Given the records below, would you repeat exactly the lines that begin at the one containing "As6 Ca5 Sb2" and end at the one containing "calculated band gap: 0.83 eV", inclusive?

RECORD EXCERPTS =>
────────

Calculated properties

Within DFT (r2SCAN), the magnesium rhodium hydride Mg4Rh2H11 (space group #99) is found to have an energy of formation of -0.32 eV/atom.
Within DFT (r2SCAN), Na2BeF4 (space group P21/c) is found to have a static permittivity of 6.1.
Within linear response in r²SCAN, the titanium indium hydride Ti7InH4 (space group #123) is found to have an electron-phonon coupling λ in r2SCAN of 0.42.
Within DFT (r2SCAN), T′-Eu2CuO4 is found to have a volume of 12.9 Å³/atom.
Within DFT (r2SCAN), Ba4TlSn3 (space group Pmm2) is found to have an energy of formation of -0.77 eV/atom.
Li3AuS2 (space group Ibam) was studied in r²SCAN+D4, where its volume equals 16.9 Å³/atom. When Li3AuS2 (Ibam) is measured, the volume is 17.04 Å³/atom (153 K, diffraction).
B1 Rb1 Se3 Tl2 (space group #11) was studied in hybrid DFT (HSE06), where its calculated band gap equals 1.70 eV.
As6 Ca5 Sb2 (space group #12) was studied in DFT (r2SCAN), where its energy of formation equals -0.97 eV/atom.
LaPdBi2 in P4/nmm, (101) surface, 8.4 Å film
functional: r²SCAN
calculated band gap: 0.00 eV

Hf4Se7S in Pm
functional: HSE06+D3(BJ)
calculated band gap: 0.83 eV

Calculations on a surface Ru atom (bonded to H and 9 Ru, and to Si of the adsorbate; 0.1 Å above the adsorbate-free surface's top heavy atom; one of 2 alike) beside reacted SiH2(NEt2)2 (split into C8H20N2Si (on Ru) and 2 × H (on Ru)) on adsorbate-free Ru(0001) (at a coverage of 0.63/nm²) with PBEsol ΔSCF on r2SCAN+rVV10 geometries (remark: its lab check passed, but had no case like this; other products may be lower) yield a core-level Ru 3d5/2 binding energy (from the Fermi level, calibrated to one measured line) of 279.61 eV and a core-level Ru 3d5/2 binding-energy shift (relative to the substrate's own line) of -0.39 eV.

────────

RESPONSE TO THE TASK =>
As6 Ca5 Sb2 (space group #12) was studied in DFT (r2SCAN), where its energy of formation equals -0.97 eV/atom.
LaPdBi2 in P4/nmm, (101) surface, 8.4 Å film
functional: r²SCAN
calculated band gap: 0.00 eV

Hf4Se7S in Pm
functional: HSE06+D3(BJ)
calculated band gap: 0.83 eV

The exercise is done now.